Kern County’s potential for renewable energy employment comes into view
Kern’s prospects for expanding employment in renewable energy came into clearer focus Wednesday during an online discussion featuring a federal official’s perspective on emerging clean-power technologies alongside the somewhat diverging views of the county’s top planner.
In an early look at a new partnership involving Bakersfield College and the U.S. Department of Energy, an executive director within the National Renewable Energy Laboratory said Kern makes an obvious destination for investment in clean energy storage and installation simply because of the large amount of solar and wind power generated in eastern Kern.

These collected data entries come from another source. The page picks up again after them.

Task: estimate the ωB97M-V/SMD//B3LYP-D4 with no outer waters result for [Au(C3H4N2)(H2O)]⁺(aq) (linear, singlet, ligand bound by 1 ring N, protonated at ring N; ligand, in any protonation state: imidazole).
Answer: Au IAO atomic charge 0.53 e, intrinsic atomic orbital charge on the imidazole ligand 0.29 e, net charge on the water ligand from IAO population analysis 0.18 e and highest IAO charge on any H atom 0.453 e

Q: What does ωB97M-V/SMD//B3LYP-D4 with no outer waters give for [Au(H2O)2]⁺(aq) (linear, singlet)?
A: The Au IAO atomic charge is 0.61 e, the average intrinsic atomic orbital (IAO) charge per coordinated water molecule is 0.20 e and the highest IAO charge on any H atom is 0.456 e.

Task: estimate the ωB97M-V/SMD//B3LYP-D4 with no outer waters result for [Au(C2H3O2)(H2O)]⁰(aq) (linear, singlet, ligand bound by 1 carboxyl O; ligand, in any protonation state: acetate).
Answer: Au IAO atomic charge 0.54 e, intrinsic atomic orbital charge on the acetate ligand -0.72 e, net charge on the water ligand from IAO population analysis 0.18 e and highest IAO charge on any H atom 0.453 e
Calculated properties

Task: estimate the r2SCAN meta-GGA result for NbVAs2 (space group Pnma).
Answer: net moment 0.0 μB/atom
First-principles data

At the MACE-MPA-0 (machine-learned potential) level, trigonal ZrSc2Ba3O9 (space group P-3m1) shows a bulk modulus K of 122 GPa. According to GGA-PBEsol, trigonal Zr3TiC2Ga2 (space group P3m1) has a bulk modulus K of 138 GPa. According to EAM (force field), ZrPt6Ag (space group Cmmm) (Cmmm order) has a bulk modulus K of 192 GPa. At the PBEsol+SOC level, cubic AuRh2Ge (space group Fm-3m) (on the lattice of Rh2CuGe) shows a bulk modulus K of 391 GPa. According to MACE-MPA-0 (machine-learned potential), rhombohedral Ni6Fe (space group R-3m) has a bulk modulus K of 200 GPa. At the SOGGA level, orthorhombic AlIn4As2Sb3 (space group Imm2) shows a bulk modulus K of 51 GPa. At the SevenNet-l3i5 (machine-learned potential) level, FeCo4Zn5 (space group P4/mmm) (remark: doubtful: it relaxed to a cell whose proportions differ from the given one's by over 8%) shows a bulk modulus K of 144 GPa. At the SevenNet-l3i5 (machine-learned potential) level, rhombohedral Mn3Co4 (space group R-3m) shows a bulk modulus K of 318 GPa.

Task: estimate the optB88-vdW result for ScLiSe2 (scandium lithium selenide) [R3m, #160].
Answer: heat of formation -1.64 eV per atom

Q: What does GGA-PBEsol give for intermetallic NiAl4 [I4/mmm, #139]?
A: The D(E) averaged from about 0.2 eV below to about 0.2 eV above E_F is 0.326 states/eV per atom.

Task: estimate the vdW-DF3-opt1 result for Cs2NaSbSe4 [I-42m].
Answer: mean atomic volume 33.7 Å3/atom

Task: estimate the WC result for MnHgCl2 [C2/m].
Answer: magnetic moment 0.00 Bohr magnetons per atom

Q: What does GGA-PBEsol give for Cd5Mg2STe6 [R3m, #160] (+2.4% (0001) biaxial strain)?
A: The strain energy is 7.979 meV per atom and the ⟨σ_∥⟩ (tension positive) is 1.615 GPa.

Task: estimate the r2SCAN+D3(BJ) result for Ag3ScIn2Te6 (silver scandium indium telluride) [C2, #5].
Answer: heat of formation -0.46 eV per atom

Task: estimate the PET-OMat-S+D3(BJ) (machine-learned potential) result for Al2Mg2S2Se3 [P-3m1, #164].
Answer: C44 13.48 GPa and isotropic Poisson ratio (VRH) 0.264

Q: What does GGA-PBEsol give for intermetallic AgCu5 [P4/mmm, #123] (-0.75% axial strain in the [110] direction)?
A: The calculated band gap is 0.00 eV.

Q: What does PET-OMat-S (machine-learned potential) give for intermetallic Ti5Pd3 [P4/mmm, #123]?
A: The mean atomic volume is 16.1 Å3/atom.

Q: What does SevenNet-l3i5+D3(BJ) (machine-learned potential) give for TiP2O6F2 [P-3m1, #164] (-1.5% (0001) biaxial strain)?
A: The lowest q = 0 optical phonon frequency ν_opt (minus sign if imaginary) is -90.82 cm-1.

Q: What does PET-OMAD-S (machine-learned potential) give for cubic magnesium peroxide (remark: without LO-TO splitting)?
A: The highest optical phonon frequency at Γ is 901 cm-1.

Task: estimate the SOGGA11 result for PbLaSbO6 [P312, #149] (+1% (11-20) biaxial strain).
Answer: calculated lowest direct bandgap 3.133 eV

Task: estimate the HSE result for SrInAlGe2 [P3m1] (remark: without LO-TO splitting).
Answer: highest optical phonon frequency at Γ 270 cm-1

Task: estimate the rVV10 result for lanthanum monochloride [C2/m, #12].
Answer: mean atomic volume 33.1 Å3/atom

Q: What does PET-OMat-S (machine-learned potential) give for YRuCu [Imma] (-2% biaxial strain in the (001) plane)?
A: The lowest q = 0 optical phonon frequency ν_opt (minus sign if imaginary) is 107.7 cm-1.

Q: What does r2SCAN+D4 give for La2Br4ICl [Amm2] (remark: without LO-TO splitting)?
A: The highest optical phonon frequency at Γ is 211 cm-1.

Q: What does MACE-MPA-0 (machine-learned potential) give for SrGaTlS4 (strontium gallium thallium sulfide) [P4/nbm, #125]?
A: The C44 is 12.29 GPa, the isotropic Poisson ratio (VRH) is 0.274, the aggregate compressional wave velocity V_P is 3.389 km/s, the polycrystalline transverse sound velocity is 1.891 km/s and the Debye temperature (elastic) is 211.6 K.

Task: estimate the r2SCAN+rVV10+SOC result for AgAuSn2 [P4/mmm].
Answer: calculated band gap 0.00 eV

When CdTe (F-43m) is measured, the volume is 34.01 Å³/atom (diffraction).
Task: estimate the PBEsol+D3(BJ) result for zinc-blende cadmium telluride.
Answer: mean atomic volume 32.9 Å3/atom

Task: estimate the rVV10 result for CuC2N2S2 [C2/m, #12].
Answer: heat of formation 0.16 eV per atom

Q: What does GGA-PBEsol give for TiNb4CN4 [P-6m2, #187]?
A: The heat of formation is -1.18 eV per atom.

Task: estimate the mBJ result for Sc2InGaO6 [P-3m1] (-3% uniaxial strain along [0001]).
Answer: calculated band gap 4.19 eV

Task: estimate the HSE result for Hg5MgSSe5 [Cm, #8].
Answer: heat of formation -0.42 eV per atom

Q: What does optB88-vdW give for tetracyanoethylene [P21/c, #14]?
A: The calculated band gap is 2.13 eV.

Task: estimate the GGA-PBEsol result for Al2AgS3I [Cm, #8] (in the AgGa2S3I lattice) (remark: without LO-TO splitting).
Answer: highest optical phonon frequency at Γ 453 cm-1

In the lab, unstrained CdSnO3 (ilmenite, R-3) shows a band gap of 3.07 eV.
Task: estimate the GW (G₀W₀@PBE) result for ilmenite-type cadmium metastannate (+1.5% axial strain in the [11-20] direction).
Answer: calculated lowest direct bandgap 2.336 eV

Task: estimate the GW (G₀W₀@PBE) result for HgBa2O2Cl2 [C2/m, #12] (in the Sr2HgO2Cl2 lattice).
Answer: calculated lowest direct bandgap 5.619 eV

Q: What does r²SCAN give for Pb5Sn3Se8 (lead tin selenide) [R-3m, #166] (remark: without LO-TO splitting)?
A: The highest optical phonon frequency at Γ is 152 cm-1.

Task: estimate the GGA-PBEsol result for ZnCd5S4Se2 [Pmm2, #25].
Answer: calculated band gap 0.83 eV

Task: estimate the HSE result for intermetallic SrAu2Ga [R-3m, #166].
Answer: polycrystalline transverse sound velocity 1.584 km/s and Debye temperature (elastic) 182.7 K

Task: estimate the GGA-PBEsol result for K2PdS2 [Cmc21].
Answer: CBM effective mass 0.74 m₀

Task: estimate the GGA-PBEsol result for GaAl6P7 [R3m].
Answer: bulk modulus B_0 87 GPa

DFT results

We ran r2SCAN+rVV10 on TlIn5S8 (C2/m) and found that its mean atomic volume is 23.4 Å³/atom.

We ran a calculation of effective masses (r2SCAN on HSE06's structure, without spin-orbit coupling) on ZnGa2GeO6 (R3) and found that its ⟨m_h*⟩ is 3.15 m0, its electron DOS mass is 0.25 m0, its electron effective mass in the lightest direction is 0.26 m0, its largest principal value of the conduction-band effective mass tensor is 0.26 m0, its energy separation to the next conduction band at the CBM is 3.95 eV and its m*_DOS,h is 5.52 m0.

When NaZnScSe3 (R3m) is calculated with r2SCAN, the mean atomic volume is 23.0 Å³/atom.

When BaMg3Cd2 (P6/mmm) is calculated with r2SCAN, the mass density is 4.36 g/cc, the energy relative to competing phases is 11 meV per atom, the E_coh per atom is 1.76 eV atom⁻¹ and the total density of states (TDOS) at E_F is 0.55 per eV per atom.

When CaZrPt2As2 (P6_3/mmc) is calculated with r2SCAN, the mean atomic volume is 19.8 Å³/atom.

We ran HSE06 on paraelectric LiTaO3 (remark: without LO-TO splitting) and found that its highest phonon wavenumber at q = 0 (without LO–TO splitting) is 931 cm-1.

When MoPN (P3m1) is calculated with r2SCAN, the enthalpy of formation is -0.56 eV atom⁻¹.

We ran r2SCAN on ScZr2S4 (P2/m) and found that its enthalpy of formation is -1.95 eV atom⁻¹.

In the lab, LuIr (Pm-3m) shows a formation enthalpy of -171 kJ/mol, or -0.886 eV/atom (298 K, high temperature calorimetry). When B2 LuIr is calculated with r2SCAN, the enthalpy of formation is -1.01 eV atom⁻¹.

As measured, CuS2 (Pa-3) has a density of 4.24 g/cm³ (pyrite type). When CuS2 (Pa-3) is calculated with r2SCAN, the mass density is 4.38 g/cc, the energy relative to competing phases is 10 meV per atom, the E_coh per atom is 3.45 eV atom⁻¹ and the total density of states (TDOS) at E_F is 0.48 per eV per atom.

We ran r2SCAN+rVV10 on Ti6C3O4 (C2/m) and found that its largest plasma energy ħω_p along any direction is 5.62 eV and its difference between the maximum and minimum plasma frequencies is 3.42 eV.

We ran r2SCAN+rVV10 on LiTlS (P4/nmm) and found that its mean atomic volume is 21.4 Å³/atom.

We ran r2SCAN on KP8 (P1) and found that its enthalpy of formation is -0.20 eV atom⁻¹.

When MgMnSeS (P4/nmm) is calculated with r2SCAN, the maximum eigenvalue of the hole effective-mass tensor is 31.34 m0, the vertical energy spacing from the valence band edge to the next band below is 0.45 eV, the smallest splitting between the lowest and next conduction bands near the conduction band minimum is 0.17 eV and the minimum energy spacing between the highest and second-highest valence bands near the band edge is 0.21 eV.

In the lab, Na2ZnO2 (phase not stated) shows a formation enthalpy of -1.63 eV/atom (298 K). We ran r2SCAN on Na2ZnO2 (P2_1/c) and found that its enthalpy of formation is -1.54 eV atom⁻¹.

When RbH2I2Br (Imm2) is calculated with HSE06, the calculated direct band gap is 5.53 eV.

When ordered In0.5Al0.5N (Pna2_1) is calculated with r2SCAN, the static dielectric constant κ is 10.2.

We ran G0W0@r2SCAN on LiMgBO3 (C2/c) and found that its minimum direct band gap E_g (G0W0 on r2SCAN) is 8.51 eV and its direct QP gap minus fundamental QP gap (G_0W_0 from r2SCAN) is 0.06 eV.

We ran r2SCAN on SrPtBe (P2_13) and found that its mass density is 7.69 g/cc, its energy relative to competing phases is 77 meV per atom, its E_coh per atom is 4.40 eV atom⁻¹ and its total density of states (TDOS) at E_F is 0.49 per eV per atom.

We ran HSE06 on Li2BiSbS4 (C2) and found that its mean atomic volume is 21.2 Å³/atom.

When Be7SiN6 (P31m) is calculated with r2SCAN, the mean atomic volume is 7.2 Å³/atom.

We ran r2SCAN+rVV10 on CaCuI3 (C2/m) and found that its mean atomic volume is 34.8 Å³/atom.

When GeAsSe (C2/m) is calculated with r2SCAN+D4, the net magnetic moment μ is 0.00 μ_B/atom.

When Sn3F8 (P2_1/c) is calculated with rev-vdW-DF2, at 0 K, by one route, the spontaneous polarization is 0.0 μC/cm2.

When NaCaBO3 (P6_3/m) is calculated with r2SCAN, the r2SCAN-calculated ε_inf is 2.65.

When Sr2CdO2Cl2 (C2/m) is calculated with r2SCAN, the mean atomic volume is 21.7 Å³/atom.

We ran r2SCAN+rVV10 on NaBa4Nb3S12 (P1) and found that its mean atomic volume is 30.0 Å³/atom.

When ordered In0.5Ga0.5F2 (Cmcm) is calculated with r2SCAN, the mass density is 4.57 g/cc, the energy relative to competing phases is 29 meV per atom and the E_coh per atom is 3.99 eV atom⁻¹.

When PbGe2S3 (Cmc2_1) is calculated with vdW-DF3-opt2, the mean atomic volume is 22.8 Å³/atom.

When Y2RuH6 (Fm-3m) is calculated with linear response in r2SCAN, the electron-phonon coupling constant λ (r2SCAN) is 0.52.

We ran r2SCAN on Ag2PdCl4 (P4/mmm) and found that its net magnetic moment μ is 0.00 μ_B/atom.

When LaLuAg2Te4 (Cmm2) is calculated with r2SCAN+rVV10, the mass density is 7.11 g/cc, the energy relative to competing phases is 48 meV per atom and the E_coh per atom is 4.21 eV atom⁻¹.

Compound	System	Method	Remark	Result
isolated Rh adatom at a close-packed step edge of Mo(110)	-	transition-state theory on r²SCAN+rVV10	this method missed its lab check on barriers; the slab's magnetism may be an artefact	rate per path of hopping along the step's foot (25 °C) 3900 s⁻¹; rate per path of hopping along the step's foot (100 °C) 220000 s⁻¹; rate per path of hopping along the step's foot (250 °C) 2.3e+07 s⁻¹; rate per path of hopping along the step's foot (400 °C) 3e+08 s⁻¹
electron-induced dipolar dissociation of gaseous HCN into CN⁻ and H⁺	parent molecule: hydrogen cyanide	CCSD(T)//ωB97X-D3(BJ)	not checked against measurements	thermochemical threshold energy at 0 K 15.13 eV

David Mooney, head of the lab’s institutional planning, integration and development, suggested the county may have additional opportunities in materials design, manufacturing automation, cyber security and an emerging crossover technology called agri-voltaic, in which solar panels are mounted above certain crops that can benefit from partial cover.
He sounded particularly hopeful about “electrons to molecules,” referring to an experimental form of clean energy storage that invests electrical power into converting methane and other small molecules into precursor fuels.
Given Kern’s wealth of renewable energy generation, he said, “Kern County could be very central to a realization of a lot of
promise of these initiatives.”
But Lorelei Oviatt, the county’s community development director and a leader in California energy permitting, focused more on technologies closely aligned with Kern’s strengths in conventional forms of energy, such as biodiesel production and underground injection operations.
She predicted Kern will within 10 years become a center of excellence in the field of carbon management, which involves removing greenhouse gas from the air and injecting it deep into the county’s vast oil reservoirs. At least one such project is in planning stages locally.
Oviatt noted the county is already home to the state’s largest producer of biodiesel and will soon see part of a Bakersfield refinery turned into a renewable diesel production plant.
“This is our future. Alternative fuels,” she said. Another opportunity for the local economy, she added, is in recruiting outside businesses that need access to clean energy.
While the county has often heard from innovators out of Silicon Valley wanting to invest in renewable energy locally, Oviatt said they haven’t yet been successful scaling up. With this new local-federal partnership serving as a kind of filter, she said, hopefully the county will be ready when business applications mature.
Regarding the new partnership, Mooney said a goal of the national laboratory has been to connect with more community colleges as part of a process intended to ensure various players are doing relevant research required to get promising technologies into the marketplace.
Tom Burke, chancellor of the three-college district, said the initiative should help leverage oil and gas assets, clean-energy resources and existing local investments in geothermal power generation, bioenergy and commercial-scale solar and wind farms.
For its part, the district will provide the necessary workforce development, he said.
The president and CEO of the Kern Economic Development Corp., Richard Chapman, said the county is fortunate to have business, government and education at the table. He predicted the new partnership will help the county outpace other regions competing to lead the way on renewable energy.
BC President Sonya Christian, highlighting the potential for creating clean-energy job opportunities into the future, noted the college already works with local oil producers to connect talented locals with research that has kept the county as an energy leader.
She promoted two social-media hashtags designed to focus the conversation online: #KernLeads and #EnergyAtKern.